[[ DOCUMENT EXTRACT, beginning ]]

ExNlp.Ranking.Base (ex_nlp v0.1.0)
View SourceBase module for ExNlp ranking algorithms, providing shared utilities.
This module contains common functions used by both TF-IDF and BM25 implementations, such as token processing, stemming, stopword removal, and normalization.
Vector Interface
All ranking algorithms in ExNlp.Ranking use a unified vector representation:
- Token Vector:
[String.t()]- A list of processed token strings representing a document - Document Collection:
[[String.t()]]- A list of token vectors representing multiple documents
Both TF-IDF and BM25 provide two interfaces:
- Standard interface: Accepts strings or token lists, handles tokenization and processing
- Token interface: Accepts pre-processed token vectors (faster, skips tokenization)
Examples
# Standard interface (handles tokenization)
ExNlp.Ranking.TfIdf.calculate("word", "document text", ["doc1", "doc2"])
ExNlp.Ranking.Bm25.score(["doc1", "doc2"], "query text")
# Token interface (uses pre-processed vectors)
ExNlp.Ranking.TfIdf.calculate_from_tokens("word", ["doc", "text"], [["doc1"], ["doc2"]])
ExNlp.Ranking.Bm25.score_from_tokens([["doc1"], ["doc2"]], ["query", "text"])
Summary
Types
A token vector representing a single document.
A collection of token vectors representing multiple documents.
Functions
Optionally removes stopwords from a list of tokens.
Optionally stems a single word or list of tokens.
Normalizes scores based on the specified method.
Normalizes a list of scores using L1 (Manhattan) norm.
Normalizes a list of scores using L2 (Euclidean) norm.
Processes tokens by optionally removing stopwords and applying stemming.
Tokenizes and processes a document or token list.
Types
@type token_vector() :: [String.t()]
A token vector representing a single document.
This is a list of processed token strings. Tokens should already be stemmed and filtered (stopwords removed) if those options were used.
@type token_vector_collection() :: [[String.t()]]
A collection of token vectors representing multiple documents.

[[ DOCUMENT EXTRACT, end ]]

According to the ExNlp ranking documentation, why is the token interface faster than the standard interface? Answer in one or two sentences.

[[ DATA BELOW, beginning ]]

{"about": "Each reactant's most favourable overall reaction by itself or with the film, whatever its rate, among the calculated solids and this network's gases, by rev-vdW-DF2's free energy at 300 °C.", "Ni(PF3)4": {"reaction": "8 NiSi2(s) + Ni(PF3)4(g) → 9 NiSi(s) + 4 SiP(s) + 3 SiF4(g)", "electronic energy, and free energy at 200, 300 and 400 °C with each gas at 1 bar, in eV": {"rev-vdW-DF2": [-10.32, -11.52, -11.74, -11.96], "r²SCAN+rVV10": [-9.83, -11.04, -11.26, -11.47], "optB88-vdW": [-11.24, -12.45, -12.67, -12.89], "RPBE": [-9.81, -11.02, -11.24, -11.46]}, "agreement": "The functionals agree on the sign at 300 °C, where they differ by up to 1.43 eV, or 12% of its mean size."}, "Si2H6": {"reaction": "Si2H6(g) → 2 Si(s) + 3 H2(g)", "electronic energy, and free energy at 200, 300 and 400 °C with each gas at 1 bar, in eV": {"rev-vdW-DF2": [-0.58, -1.56, -1.74, -1.92], "r²SCAN+rVV10": [-0.48, -1.46, -1.64, -1.82], "optB88-vdW": [-0.52, -1.49, -1.67, -1.86], "RPBE": [-0.12, -1.1, -1.28, -1.46]}, "agreement": "The functionals agree on the sign at 300 °C, where they differ by up to 0.46 eV, or 29% of its mean size."}}, "decomposition_in_the_gas": {"method": "Single points in Gaussian bases in our DFT code, on PBE0-D3(BJ) structures, for the single steps that a search with the learned potential OrbMol-v2 found likeliest. Saddles have transition-state theory's rates, and bonds that break without one a ceiling, from rejoining at every collision. The rates are for 10 Pa of the vapour in 100 Pa of N2, and are forward ones alone, so less is lost where the products rejoin. Surfaces, chains and routes of several steps aren't counted, and can be far faster. Against 5 measured rates of silanes' and aluminium alkyls' eliminations at high pressure, the rates were off by a mean factor of 18.1 in ωB97M-V, 19.8 in PBE0-D3(BJ) and 86.0 in r²SCAN-D4. As free-energy barriers, in ωB97M-V, 8 differences between them of over 0.2 eV (0.68 on average) were 29% off, and 100% had the right sign. So ωB97M-V missed our pass mark (tenfold, with differences under 50% off and 85% right in sign). No transition metal's rate was checked, nor the slowing at low pressure. These rates aren't in the simulation.", "Ni(PF3)4": {"fastest_at_400_°C": "Ni(PF3)4 → Ni(PF3)3 + PF3", "log10 of a ceiling on the calculated channels' forward rate per second at 200, 300 and 400 °C": {"ωB97M-V": [5.1, 6.4, 6.7], "PBE0-D3(BJ)": [4.2, 6.2, 6.6], "r²SCAN-D4": [1.6, 4.9, 6.3], "ωB97M(2)": [-0.1, 3.6, 5.8], "CCSD(T)": [3.2, 5.8, 6.5]}}, "Si2H6": {"fastest_at_400_°C": "Si2H6 → SiH4 + SiH2", "doubts": ["Some of these results are doubtful; see the notes after them."], "log10 of the calculated channels' forward rate per second at 200, 300 and 400 °C": {"ωB97M-V": [-7.6, -3.8, -1.2], "PBE0-D3(BJ)": [-9.8, -5.4, -2.5], "r²SCAN-D4": [-9.9, -5.5, -2.6], "ωB97M(2)": [-8.0, -4.1, -1.5], "CCSD(T)": [-8.0, -4.1, -1.5]}, "notes_on_the_results": {"doubts": ["This molecule is one of the check's. At 327 °C and high pressure, ωB97M-V's rate for single molecules is 25 times too fast."]}}}}, "simulated_growth": {"about": "Simulated every 25 °C. Growth is the metal's atoms a nm² in the last cycle, and counts from 0.15. It's unlimited, as in chemical vapour deposition, if it's over 30 or if a dose of the precursor by itself still deposits over a quarter as much after 200 to 1,600 s of it, on the shared steps, which lack any traps that this cycle's add. That deposit may then still be changing, by tenfold or more. What one reactant deposits otherwise is named at about that share, and etching is a net loss of the metal. Such rates assume an endless supply of gas. Self-limited growth needn't be saturated, since the cycle may clear the residues that stop a reactant by itself: in one such cycle, a tenfold dose of Al(CH3)3 gave 2 to 7 times as much Al at 300 to 500 °C. A window is where growth is self-limited, the metal's share of the deposit is within 9 at.% of the film's, the precursor doesn't go on depositing with its residues, and no foreign solid is named. One is named only if it's favoured at the end of every dose (in unlimited growth, of the precursor's), among the elements and the incomplete set of compounds, nearly all binary, that were calculated. The face also has to hold over one atom a nm² of each of its foreign elements, even if only in whole ligands, so a solid may be favoured within a window too. Of several, the one that gains most for each of its atoms is named, though another may be more stable. That test can rest on a trace of adatoms, whose chemical potential is numerically unsure by 0.3 eV or more, and which may be far too few for that solid to grow. All four functionals put every checked deposition from a halide, a carbonyl or RuO4 too far uphill, by about half of its enthalpy's mean size, so a lack of growth, or etching, may be false even where they agree.", "rev-vdW-DF2": {"outcomes": {"50 to 650 °C": "no growth of NiSi2"}, "°C": [100, 150, 200, 250, 300, 350, 400], "Ni in a cycle": [0, 0, 0, 0, 0, 0, 0], "Si in a cycle": [0, 0, 0, 0, 0, 0, 0], "Ni from the precursor alone": [0, 0, 0, 0, 0, 0, 0], "still_changing_in_the_last_cycle": "75 °C", "at_400_°C_where_the_cycles_give_no_growth": {"left_on_each_nm2": {"Si*": 16}, "most_limiting_step": "Ni(PF3)4* → Ni(PF3)3* + PF3*, in the dose and purge of Ni(PF3)4. Its barrier on the bare face is 1.30 eV. Made ten times faster both ways, it raises the growth a few cycles later from 1.4e-06 to 1.4e-05, the most of 10 tried that pile up no residue. Over the last 20 of 200 more cycles the mean growth is 1.4e-05 with that haste, and 1.4e-06 without."}}, "r²SCAN+rVV10": {"outcomes": {"50 to 650 °C": "no growth of NiSi2"}, "°C": [100, 150, 200, 250, 300, 350, 400], "Ni in a cycle": [0, 0, 0, 0, 0, 0, 0], "Si in a cycle": [0, 0, 0, 0, 0, 0, 0], "Ni from the precursor alone": [0, 0, 0, 0, 0, 0, 0], "still_changing_in_the_last_cycle": "150 °C", "at_400_°C_where_the_cycles_give_no_growth": {"left_on_each_nm2": {"Si*": 16}, "most_limiting_step": "Ni(PF3)4* → Ni(PF3)3* + PF3*, in the dose and purge of Ni(PF3)4. Its barrier on the bare face is 1.50 eV. Made ten times faster both ways, it raises the growth a few cycles later from 2e-07 to 2e-06, the most of 10 tried that pile up no residue. Over the last 20 of 200 more cycles the mean growth is 2e-06 with that haste, and 2e-07 without."}}, "optB88-vdW": {"outcomes": {"50 to 650 °C": "no growth of NiSi2"}, "°C": [100, 150, 200, 250, 300, 350, 400], "Ni in a cycle": [0, 0, 0, 0, 0, 0, 0], "Si in a cycle": [0, 0, 0, 0, 0, 0, 0], "Ni from the precursor alone": [0, 0, 0, 0, 0, 0, 0], "still_changing_in_the_last_cycle": "100 °C", "at_400_°C_where_the_cycles_give_no_growth": {"left_on_each_nm2": {"Si*": 16}, "most_limiting_step": "Ni(PF3)4* → Ni(PF3)3* + PF3*, in the dose and purge of Ni(PF3)4. Its barrier on the bare face is 1.22 eV. Made ten times faster both ways, it raises the growth a few cycles later from 0.00017 to 0.0017, the most of 10 tried that pile up no residue. Over the last 20 of 200 more cycles the mean growth is 0.0017 with that haste, and 0.00017 without."}}, "RPBE": {"outcomes": {"50 to 650 °C": "no growth of NiSi2"}, "°C": [100, 150, 200, 250, 300, 350, 400], "Ni in a cycle": [0, 0, 0, 0, 0, 0, 0], "Si in a cycle": [0, 0, 0, 0, 0, 0, 0], "Ni from the precursor alone": [0, 0, 0, 0, 0, 0, 0], "still_changing_in_the_last_cycle": "425 to 650 °C", "at_400_°C_where_the_cycles_give_no_growth": {"left_on_each_nm2": {"Si*": 1.5}, "most_limiting_step": "None was confirmed. Making Si2H6* → SiH3SiH2* + H* ten times faster both ways raises the growth a few cycles later from 1.3e-06 to 1.7e-05, the most of 6 tried that pile up no residue, but that gain fades. Over the last 20 of 200 more cycles the mean growth is 4e-07 with that haste, and 2.6e-06 without. No other step was followed so long."}}, "rev-vdW-DF2, if every adsorbate crowds every other": {"50 to 650 °C": "no growth of NiSi2"}}, "one_simulated_cycle": {"about": "Cycle 3 of rev-vdW-DF2's simulation at 400 °C, on each nm². Only the largest amounts are given.", "doses": [{"dose": "Ni(PF3)4", "gases_given_off_less_taken_up": {}, "left_after_its_purge": {"Si*": 16}, "change_in_solids": {}}, {"dose": "Si2H6", "gases_given_off_less_taken_up": {}, "left_after_its_purge": {"Si*": 16}, "change_in_solids": {}}]}, "simulated_window_up_to_400_°C": {"rev-vdW-DF2": "none", "r²SCAN+rVV10": "none", "optB88-vdW": "none", "RPBE": "none", "agreement": "No functional has one.", "rev-vdW-DF2, if every adsorbate crowds every other": "none"}}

[[ DATA BELOW, end ]]

● **ANSWER TO THE PROBLEM**
The token interface accepts pre-processed token vectors, so it skips tokenization. The standard interface accepts strings or token lists and handles tokenization and processing itself.